Write the dimensions of the following in the terms of `"mass" , "time" , "length and charge"`
(a) Magnetic flux (b) Rigidity modulus.

To find the dimensions of magnetic flux and rigidity modulus in terms of mass (M), time (T), length (L), and charge (Q), we will go through each term step by step. ### (a) Magnetic Flux 1. **Definition of Magnetic Flux**: Magnetic flux (Φ) is defined as the product of the magnetic field (B) and the area (A) through which the field lines pass. \[ \Phi = B \cdot A \] 2. **Dimensions of Area**: The area (A) has dimensions of length squared. \[ [A] = L^2 \] 3. **Magnetic Field Intensity**: The magnetic field (B) can be expressed in terms of force (F), current (I), and length (L): \[ B = \frac{F}{I \cdot L} \] 4. **Dimensions of Force**: Force (F) has dimensions of mass times acceleration.
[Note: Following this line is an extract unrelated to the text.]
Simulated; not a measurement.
{"material": "amorphous SiO₂/largely crystalline HfO₂ with an oxide layer of 75% Y and 25% Mg", "family": "dipole layers between amorphous silica and largely crystalline hafnia", "design": {"dopant": "Mg", "codopant": "Y", "share": 75}, "added_cations_1e14_per_cm2": {"Mg": 1.81, "Y": 5.44}, "method": "Learned potentials made this structure. NEP89 quenched the two films, and PET-MAD relaxed them, and then, with every mass set to 25 u, melted the middle of the stack at 5000 K, held it at 3200 K for 4.5 ps, cooled it to 1400 K in 9 ps and then to 100 K, and relaxed it. r²SCAN at 500 eV (PAW, Γ point, dipole correction) then relaxed it for up to 12 steps, towards 0.12 eV/Å. Atoms tagged 0 stayed where the potentials put them, and those tagged 2 moved as one body. The undoped stacks' and crystalline oxides' values were calculated beforehand in the DFT code, with the same PAW files. A threshold shift is the vacuum step of a blank, which is the same stack with a layer of HfO₂, less this stack's.", "check_against_measurements": "This method missed its check: for six elements, differences between mean shifts were 0.32 V off, where 0.25 was allowed and predicting no change gives 0.44. That supports a large change's direction, and not its size. The other quantities are unchecked. Measured with Y alone, in other stacks: −0.14 V for 0.1 nm of its oxide, and −0.22 V for 0.7 nm (Zheng et al., IEEE Transactions on Electron Devices, 2022).", "limits": "There is no silicon channel, gate metal or fixed charge, and the layer was put at the interface by hand. The potentials have no explicit long-range electrostatics. PET-MAD's energies favour large dipoles more than r²SCAN's do, so it probably exaggerates differences between layers. The slab's free faces can set its gap. The melt's height is fixed by an assumed volume for each oxide, which the added thickness mostly repeats.", "note": "This is one small glass. Its step scatters from glass to glass by 0.6 to 1.2 V, depending on the layer, so only the mean of many is a prediction. A state's shares are as the DFT code divides it among the atoms, and another division would give other shares.", "zero_of_the_shifts": "The blank only adds HfO₂ to HfO₂, which should shift nothing, yet its vacuum step lies 0.26 ± 0.05 V from that of the stack with no layer, for an unknown cause. So the zero of these shifts is unsure by about that much, and those from the blank were mostly more negative than the measured ones.", "threshold_shift_of_all_cells_V": {"mean": -0.417, "standard_error": 0.074, "cells": 127, "mean_from_the_stack_with_no_layer": -0.151}, "r2SCAN": {"vacuum_step_hafnia_less_silica_eV": -2.282, "slab_gap_eV": 3.898, "highest_filled_state_shares": {"O": 0.95, "Si": 0.03, "Hf": 0.0, "Y": 0.02, "Mg": 0.0}, "lowest_empty_state_shares": {"O": 0.47, "Si": 0.0, "Hf": 0.53, "Y": 0.0, "Mg": 0.0}, "threshold_shift_V": 0.505, "largest_force_left_eV_per_angstrom": 0.105, "dopants": {"Mg": {"effective_coordination_number": 4.23, "oxygen_bond_angstrom": 2.045, "share_of_its_oxygens_on_Si": 0.89, "share_of_its_oxygens_on_Hf": 0.22}, "Y": {"effective_coordination_number": 5.14, "oxygen_bond_angstrom": 2.266, "share_of_its_oxygens_on_Si": 0.57, "share_of_its_oxygens_on_Hf": 0.57}}, "Si_O_Si_bridges": 39, "oxygens_on_one_Si": 18, "O_O_bonds": 0}, "structure_from_the_learned_potentials": {"cell_angstrom": [10.5, 10.5, 30.0], "elements": "O O Si O Si Si Si O O O O Si O O O O O O O Si O Si O Si O Si Si O O Si O Si O O O O O Si O O Si O Si Si O O Si O O O O Si Si O O O Si O Si O O O O O O O O Si O Si Si O O O O O Hf O O Hf Hf Hf O O Hf O O O O O Hf O O Hf Hf Hf Hf O O O O O Hf O Hf O O O Hf O O O O O O O Hf Hf Hf Hf Hf O Hf Hf O O O O O O Hf O O Hf O O O Hf O O Hf O O O Y Y Y Y Mg O O O O O O O O Y O O Y Mg O", "tags": "1010111001001001011010101001001001000011101110100000010011100111011000101121211111112112222112121211112112212112222211111121211111112111122111111111111111111111111", "positions_angstrom": [[3.56, 1.48, 10.392], [4.858, 1.587, 7.961], [4.952, 6.786, 9.842], [4.294, 5.002, 7.039], [10.458, 2.973, 12.125], [2.932, 2.151, 11.74], [3.084, 9.47, 15.331], [9.667, 4.363, 6.444], [8.791, 8.791, 8.587], [1.408, 2.567, 11.549], [9.619, 6.216, 8.107], [8.195, 3.984, 7.065], [4.406, 5.814, 11.045], [8.882, 0.385, 5.493], [7.023, 5.058, 6.708], [9.585, 3.268, 10.831], [2.601, 3.229, 6.228], [2.826, 0.83, 12.739], [7.092, 2.727, 10.905], [2.325, 1.642, 6.329], [3.328, 7.886, 15.815], [7.65, 1.052, 6.338], [1.043, 9.37, 11.77], [9.894, 7.629, 8.844], [3.682, 9.078, 11.654], [5.708, 5.776, 7.296], [1.197, 8.036, 6.568], [6.927, 10.12, 17.052], [0.794, 8.129, 8.165], [0.125, 5.529, 7.013], [5.82, 8.009, 10.553], [8.999, 10.402, 8.593], [2.305, 1.253, 7.932], [5.906, 4.874, 13.126], [0.942, 1.291, 5.586], [7.701, 0.554, 7.89], [5.988, 5.991, 8.884], [3.509, 1.893, 8.839], [6.09, 10.169, 12.27], [8.933, 8.643, 12.314], [4.376, 4.974, 12.486], [0.524, 9.231, 5.715], [5.273, 8.844, 11.875], [2.453, 9.766, 12.445], [3.594, 5.838, 13.631], [8.339, 3.732, 8.661], [10.249, 5.705, 13.7], [3.242, 3.494, 8.848], [4.696, 9.592, 7.405], [5.389, 7.23, 6.635], [7.774, 2.646, 6.286], [4.857, 0.524, 6.703], [4.173, 8.086, 7.312], [7.894, 5.309, 10.771], [3.883, 7.493, 8.806], [3.593, 0.827, 5.72], [8.128, 3.803, 10.28], [4.376, 10.377, 15.107], [10.392, 8.199, 11.856], [1.544, 5.079, 7.673], [6.196, 0.616, 5.805], [0.186, 4.318, 12.993], [3.781, 3.447, 12.255], [10.2, 7.427, 10.43], [0.556, 6.672, 5.947], [9.09, 0.346, 10.112], [0.519, 7.016, 12.91], [10.387, 0.167, 6.073], [2.803, 8.039, 6.452], [2.924, 4.26, 7.443], [7.869, 9.014, 16.306], [10.269, 0.291, 7.683], [5.135, 2.829, 21.314], [8.496, 1.016, 21.625], [6.13, 4.56, 22.684], [5.45, 7.011, 17.336], [1.856, 6.307, 23.661], [5.089, 6.282, 21.272], [8.689, 5.948, 13.695], [1.547, 6.626, 19.827], [9.211, 1.519, 15.077], [5.304, 2.88, 19.169], [8.998, 4.867, 17.866], [8.503, 8.133, 21.664], [9.541, 1.058, 23.438], [3.648, 4.042, 19.774], [2.533, 9.799, 21.728], [6.129, 1.06, 22.691], [8.327, 2.808, 23.785], [3.185, 8.058, 23.622], [7.018, 6.313, 22.066], [9.182, 1.579, 17.428], [2.3, 6.151, 18.078], [1.856, 9.804, 23.664], [4.177, 8.0, 21.853], [7.019, 2.809, 22.066], [1.841, 2.847, 19.59], [8.325, 6.302, 23.781], [1.296, 8.651, 18.695], [5.955, 4.306, 18.083], [8.632, 3.373, 15.367], [3.346, 7.86, 19.946], [9.543, 4.559, 23.426], [2.099, 10.332, 16.239], [7.125, 5.752, 17.665], [3.181, 1.056, 23.612], [0.104, 2.8, 22.722], [7.524, 6.251, 19.791], [7.019, 9.81, 22.069], [8.575, 4.755, 21.735], [2.566, 6.282, 21.747], [8.324, 9.804, 23.791], [0.103, 6.306, 22.725], [0.103, 9.804, 22.734], [6.128, 8.06, 22.692], [0.816, 4.553, 24.498], [4.072, 4.576, 21.756], [4.164, 1.097, 21.89], [6.655, 3.57, 14.587], [9.346, 4.726, 19.845], [3.654, 7.535, 17.869], [6.795, 9.079, 19.901], [9.541, 8.058, 23.434], [8.565, 8.155, 19.528], [3.183, 4.56, 23.61], [9.253, 10.004, 19.182], [0.568, 2.047, 15.497], [4.97, 9.817, 21.351], [6.772, 5.309, 15.708], [4.93, 3.021, 15.198], [5.741, 10.301, 18.548], [1.223, 0.852, 19.15], [0.816, 1.058, 24.507], [8.683, 1.491, 19.376], [10.061, 6.784, 19.804], [4.878, 1.588, 17.699], [0.966, 4.716, 20.037], [1.855, 2.805, 23.659], [0.814, 8.053, 24.506], [6.57, 1.197, 19.641], [2.513, 9.941, 19.677], [3.6, 1.242, 19.919], [10.142, 2.808, 19.728], [2.588, 2.79, 21.793], [0.216, 10.344, 17.45], [7.918, 0.956, 11.723], [5.416, 6.794, 14.946], [0.092, 3.935, 16.522], [2.09, 6.884, 14.28], [7.251, 1.481, 14.162], [7.574, 3.273, 20.066], [9.706, 1.793, 13.003], [3.916, 9.546, 18.177], [6.924, 8.538, 15.088], [2.363, 9.007, 13.911], [8.227, 7.831, 17.422], [0.602, 5.706, 15.102], [3.363, 1.904, 16.171], [5.609, 7.741, 13.008], [1.985, 3.095, 17.618], [7.574, 6.834, 12.11], [6.152, 10.328, 14.317], [9.174, 9.874, 15.779]]}, "structure_after_r2SCAN": {"cell_angstrom": [10.5, 10.5, 30.0], "elements": "O O Si O Si Si Si O O O O Si O O O O O O O Si O Si O Si O Si Si O O Si O Si O O O O O Si O O Si O Si Si O O Si O O O O Si Si O O O Si O Si O O O O O O O O Si O Si Si O O O O O Hf O O Hf Hf Hf O O Hf O O O O O Hf O O Hf Hf Hf Hf O O O O O Hf O Hf O O O Hf O O O O O O O Hf Hf Hf Hf Hf O Hf Hf O O O O O O Hf O O Hf O O O Hf O O Hf O O O Y Y Y Y Mg O O O O O O O O Y O O Y Mg O", "tags": "1010111001001001011010101001001001000011101110100000010011100111011000101121211111112112222112121211112112212112222211111121211111112111122111111111111111111111111", "positions_angstrom": [[3.67, 1.504, 10.39], [4.858, 1.587, 7.961], [4.966, 6.811, 9.827], [4.294, 5.002, 7.039], [10.618, 3.102, 11.996], [3.014, 2.238, 11.687], [3.293, 9.609, 15.189], [9.667, 4.363, 6.444], [8.791, 8.791, 8.587], [1.521, 2.669, 11.336], [9.619, 6.216, 8.107], [8.195, 3.984, 7.065], [4.37, 5.885, 11.031], [8.882, 0.385, 5.493], [7.023, 5.058, 6.708], [9.694, 3.524, 10.776], [2.601, 3.229, 6.228], [2.811, 0.951, 12.714], [7.201, 2.98, 11.029], [2.325, 1.642, 6.329], [3.534, 8.043, 15.714], [7.65, 1.052, 6.338], [1.089, 9.445, 11.723], [9.894, 7.629, 8.844], [3.728, 9.257, 11.539], [5.708, 5.776, 7.296], [1.197, 8.036, 6.568], [7.147, 10.265, 16.801], [0.794, 8.129, 8.165], [0.125, 5.529, 7.013], [5.841, 8.042, 10.512], [8.999, 10.402, 8.593], [2.305, 1.253, 7.932], [5.987, 5.093, 13.03], [0.942, 1.291, 5.586], [7.701, 0.554, 7.89], [5.988, 5.991, 8.884], [3.509, 1.893, 8.839], [6.194, 10.273, 12.089], [9.02, 8.685, 12.343], [4.419, 5.066, 12.468], [0.524, 9.231, 5.715], [5.307, 8.974, 11.77], [2.495, 9.882, 12.373], [3.658, 5.897, 13.649], [8.339, 3.732, 8.661], [10.388, 5.726, 13.62], [3.242, 3.494, 8.848], [4.696, 9.592, 7.405], [5.389, 7.23, 6.635], [7.774, 2.646, 6.286], [4.857, 0.524, 6.703], [4.173, 8.086, 7.312], [7.957, 5.528, 10.642], [3.883, 7.493, 8.806], [3.593, 0.827, 5.72], [8.204, 4.0, 10.263], [4.592, 10.482, 14.901], [10.465, 8.253, 11.833], [1.544, 5.079, 7.673], [6.196, 0.616, 5.805], [0.463, 4.363, 12.951], [3.864, 3.514, 12.256], [10.236, 7.467, 10.426], [0.556, 6.672, 5.947], [9.125, 0.388, 10.093], [0.622, 7.081, 12.873], [10.387, 0.167, 6.073], [2.803, 8.039, 6.452], [2.924, 4.26, 7.443], [8.11, 9.129, 16.122], [10.269, 0.291, 7.683], [5.406, 3.086, 21.154], [8.775, 1.255, 21.462], [6.404, 4.825, 22.517], [5.7, 7.203, 17.19], [2.129, 6.571, 23.494], [5.361, 6.547, 21.109], [8.811, 5.839, 13.496], [1.81, 6.884, 19.682], [9.37, 1.59, 14.878], [5.539, 3.085, 19.017], [9.227, 5.05, 17.716], [8.783, 8.393, 21.495], [9.814, 1.322, 23.272], [3.908, 4.29, 19.621], [2.807, 10.086, 21.57], [6.402, 1.324, 22.524], [8.6, 3.072, 23.618], [3.459, 8.323, 23.455], [7.292, 6.577, 21.899], [9.385, 1.829, 17.299], [2.604, 6.385, 17.974], [2.129, 10.068, 23.497], [4.454, 8.268, 21.695], [7.293, 3.073, 21.899], [2.108, 3.101, 19.426], [8.598, 6.566, 23.614], [1.57, 8.91, 18.548], [6.202, 4.541, 17.994], [8.832, 3.456, 15.188], [3.606, 8.124, 19.814], [9.816, 4.823, 23.259], [2.397, 10.509, 16.145], [7.38, 5.952, 17.494], [3.455, 1.32, 23.445], [0.378, 3.064, 22.556], [7.794, 6.492, 19.646], [7.292, 10.074, 21.902], [8.851, 5.022, 21.578], [2.839, 6.533, 21.591], [8.598, 10.068, 23.625], [0.377, 6.57, 22.558], [0.376, 10.068, 22.567], [6.402, 8.324, 22.526], [1.089, 4.818, 24.332], [4.342, 4.84, 21.591], [4.428, 1.36, 21.727], [6.914, 3.75, 14.38], [9.616, 4.987, 19.684], [3.933, 7.773, 17.752], [7.07, 9.328, 19.739], [9.814, 8.323, 23.268], [8.836, 8.392, 19.36], [3.457, 4.824, 23.444], [9.52, 10.24, 19.009], [0.726, 2.011, 15.427], [5.238, 10.082, 21.179], [6.982, 5.439, 15.571], [5.227, 3.171, 15.034], [6.045, 10.529, 18.349], [1.479, 1.102, 19.006], [1.089, 1.323, 24.341], [8.959, 1.727, 19.244], [10.327, 7.032, 19.628], [5.162, 1.795, 17.525], [1.235, 4.972, 19.882], [2.128, 3.069, 23.492], [1.088, 8.317, 24.339], [6.855, 1.436, 19.457], [2.782, 10.202, 19.512], [3.866, 1.521, 19.748], [10.419, 3.07, 19.533], [2.853, 3.042, 21.63], [0.481, 10.64, 17.264], [7.971, 1.119, 11.661], [5.527, 6.88, 14.853], [0.234, 3.929, 16.442], [2.169, 6.986, 14.271], [7.433, 1.533, 13.989], [7.868, 3.506, 19.948], [9.88, 1.902, 12.852], [4.222, 9.781, 18.056], [7.192, 8.575, 14.917], [2.47, 9.115, 13.838], [8.475, 7.999, 17.277], [0.676, 5.776, 15.055], [3.646, 2.065, 16.003], [5.594, 7.952, 12.986], [2.26, 3.263, 17.44], [7.63, 6.956, 12.087], [6.359, 10.341, 14.148], [9.417, 10.008, 15.634]]}, "run_times": ["melt and quench of 2 cells with the learned potential PET-MAD, 64 runs (163 atoms): 2,088 to 6,359 s each on 4 vCPUs (AMD EPYC, Intel Xeon).", "r²SCAN relaxation, 127 runs (163 atoms): 118 to 863 s each on 16 vCPUs (AMD EPYC, Intel Xeon).", "HSE06 single point, 4 runs (163 atoms): 732 to 803 s each on 16 vCPUs (AMD EPYC, Intel Xeon)."]}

Acceleration has dimensions of length per time squared. \[ [F] = M \cdot \frac{L}{T^2} = M L T^{-2} \] 5. **Dimensions of Current**: Current (I) is defined as charge per unit time. \[ [I] = \frac{Q}{T} \] 6. **Substituting Dimensions into B**: Now substituting the dimensions of force and current into the expression for B: \[ [B] = \frac{M L T^{-2}}{\frac{Q}{T} \cdot L} = \frac{M L T^{-2} \cdot T}{Q \cdot L} = \frac{M T^{-1}}{Q} \] 7. **Combining Dimensions for Magnetic Flux**: Now substituting the dimensions of B and A back into the equation for magnetic flux: \[ [\Phi] = [B] \cdot [A] = \left(\frac{M T^{-1}}{Q}\right) \cdot (L^2) = M L^2 T^{-1} Q^{-1} \] ### Final Dimensions for Magnetic Flux: \[ [\Phi] = M L^2 T^{-1} Q^{-1} \] --- ### (b) Rigidity Modulus 1. **Definition of Rigidity Modulus**: Rigidity modulus (G) is defined as the ratio of shear stress to shear strain. \[ G = \frac{\text{Stress}}{\text{Strain}} \] 2. **Dimensions of Stress**: Stress is defined as force per unit area. \[ \text{Stress} = \frac{F}{A} \] 3. **Substituting Dimensions for Stress**: Using the dimensions of force and area: \[ [\text{Stress}] = \frac{[F]}{[A]} = \frac{M L T^{-2}}{L^2} = M L^{-1} T^{-2} \] 4. **Dimensions of Strain**: Strain is a dimensionless quantity (change in length/original length). \[ [\text{Strain}] = 1 \] 5. **Combining Dimensions for Rigidity Modulus**: Now substituting the dimensions of stress and strain into the equation for rigidity modulus: \[ [G] = \frac{[\text{Stress}]}{[\text{Strain}]} = \frac{M L^{-1} T^{-2}}{1} = M L^{-1} T^{-2} \] ### Final Dimensions for Rigidity Modulus: \[ [G] = M L^{-1} T^{-2} \] --- ### Summary of Results: - **Magnetic Flux**: \( [\Phi] = M L^2 T^{-1} Q^{-1} \) - **Rigidity Modulus**: \( [G] = M L^{-1} T^{-2} \) ---